As a dramatic writer it seems there is no accolade Stoppard hasn’t achieved. He won the Oscar for Best Original Screenplay with Shakespeare in Love, and five of his plays have won Broadway’s coveted Tony Awards. The chance to see one of the neglected comedies from his vast back-catalogue is an audience draw itself.
On top of that, producer Bill Kenwright has brought together a top cast, including household name John Partridge, who played Christian Clarke in EastEnders and this year took the Celebrity Masterchef crown.
The backstage team has high credentials. Director Rachel Kavanaugh is fresh from directing a Christmas season at the RSC and brings with her rising star Charlie Stemp, who recently took the lead in her Chichester Festival Theatre production of Half a Sixpence.
And for the icing on the cake name-dropping – legendary composer Andre Previn wrote three original songs performed in the play.
The opening is promising. Colin Richmond has created a luxurious and spacious 1930s cruise ship setting, with double-deck cabins. There is also an air of elegance in his costumes, but the attire of the guests is where the characters’ sophistication ends.
For a comedy we are not expecting more than a light-hearted narrative, but the chit-chat at times is so vacuous we wonder if the story and sadly the gags have been lost over-board.
The general gist is there are two playwrights, Turai (John Partridge) and Gal (Matthew Cottle) who have until the ocean liner reaches New York to complete a new script and rehearse the show ready for opening night. The problem is they don’t yet have an ending and worse still, fear their whole company may dissolve after shenanigans between their leading actress and actor on board ship.

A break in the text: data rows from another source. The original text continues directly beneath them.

Computed values

| Formula | Space group | Case | Theory | Remark | Electron effective mass [electron masses] |
|---|---|---|---|---|---|
| ordered Hf0.75Zr0.25S0.5Se1.5 | Pm, No. 6 | two-dimensional crystal, 1L | DFT (LDA) | doubtful | 0.36 |
| In2Sb4Te9 | Cm, No. 8 | - | r2SCAN+D4 | doubtful: the gap is so narrow that the bands may be inverted | 0.20 |
| magnesium indium telluride (MgIn2Te4) | Ama2, No. 40 | - | WC | - | 0.11 |
| Ba4ZrTa2RuO12 | R-3m, No. 166 | - | BEEF-vdW | - | 0.97 |
| ordered Cs0.5Rb0.5AuS0.5Se0.5 | Pm, No. 6 | - | DFT-PBEsol | doubtful: it relaxed to a cell whose proportions differ from the given one's by over 8% | 0.25 |
| Li2MgZrSe2S2 | P2/m, No. 10 | - | hybrid DFT (HSE06) | - | 0.37 |
| AgInSeTe | Cc | - | DFT (r2SCAN) | - | 0.06 |
| Na9Ag3Sb4O16 | P2 | - | hybrid DFT (HSE06) | - | 0.38 |
| Fr4TlBr5 | I4, No. 79 | - | MS0 | doubtful | 0.83 |
| La2SeF2Cl2 | R-3m | sheet, 2 layers | HISS | - | 0.48 |
| Pt3SeS5 | Cm | sheet, 2 layers | rev-vdW-DF2 | doubtful | 0.36 |
| MgGaAlSe2TeS | P1, No. 1 | - | HLE17 | - | 0.31 |
| CdInPSe | R3m, No. 160 | - | hybrid DFT (HSE06) | - | 0.09 |
| aluminum arsenate (AlAsO4) | Cmmm, No. 65 | - | vdW-DF-cx | - | 0.30 |
| ordered W0.5Mo0.5S1.5Se0.5 | C2/m, No. 12 | two-dimensional crystal, N = 3 layers | r2SCAN+D3(BJ) | - | 0.48 |
| BiGaO3 | R-3, No. 148 | - | DFT (r2SCAN) | - | 0.93 |
| RbAuS2 | Cmcm, No. 63 | - | DFT-PBEsol | - | 0.60 |
| Mg2TaN3 | C2/m, No. 12 | - | HISS+SOC | - | 0.40 |
| Zn3Al3As2PS3 | Cm | - | mTASK | - | 0.26 |
| GaAl4As2Sb3 | Cm | - | DFT (r2SCAN) | - | 0.36 |
| ordered W0.5Mo0.5SSe | Pmc2_1, No. 26 | two-dimensional crystal, N = 2 layers | r2SCAN+rVV10 | doubtful | 0.64 |
| ZrS2 | R-3m | - | HISS | - | 0.51 |
| ScInS3 | P2_1/m, No. 11 | two-dimensional crystal, 1L | rVV10 | - | 0.59 |
| MgZn2SSe2 | I-4m2, No. 119 | - | HSE03 | - | 0.18 |
| CdZn3Se2Te2 | Cm | - | r2SCAN+D3(BJ) | - | 0.13 |
| K2CdGeSe3S | Cm | - | DFT-PBEsol | - | 0.47 |
| ordered GaTe0.25S0.75 | Cm, No. 8 | - | TASK | - | 0.41 |
| ordered Cd0.4Hg0.4Zn0.2Te | I-4m2, No. 119 | - | r2SCAN+D3(BJ)-ATM | - | 0.04 |
| ScClI2 | C2/m, No. 12 | - | BEEF-vdW | doubtful | 1.63 |
| Sb2SnSe5 | P1, No. 1 | - | MS-B86bl | - | 0.98 |
| Ba7SrS8 | P-6m2 | - | DFT (r2SCAN) | - | 0.59 |
| SrTl2O2 | R-3m, No. 166 | - | DFT (LDA) | - | 0.24 |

To add to the complication, their sensitive composer is engaged to the leading lady and overhears her talking intimately with her leading man.
Meanwhile, young waiter Dvornichek, played with a lively spark by Charlie Stemp, floats in and out of the party causing chaos on his unsteady sea-legs. Unfortunately, he is given the same joke each time he comes on stage. It might be worded in slightly different ways, but effectively it is the same gag and Stemp deserves a medal for managing to stay so chirpy as he delivers it for the umpteenth time.
Cottle too is a master of deadpan comic timing. He can get a chuckle out of the most casual lines and smallest gestures. But even getting him to absurdly chomp on a carrot for much of one scene cannot distract from the sparse material the cast have to work with.
John Partridge has a strong stage presence. He looks the part and brings the necessary energy to the role, at one-point leaping onto and doing a belly slide along a piano. Yet, for all the cast’s brilliant efforts it is not enough to save this sinking ship.
We’re left feeling there is perhaps a good reason why Rough Crossing has been neglected. If you’re keen to see all Stoppard’s works performed, then this production is likely as good as any you will see. For it is Stoppard’s material that falls flat in this comedy, proving even geniuses aren’t always geniuses all of the time.★ ★
Rough Crossing is at The Lowry, Salford Quays from 18-23 February 2019.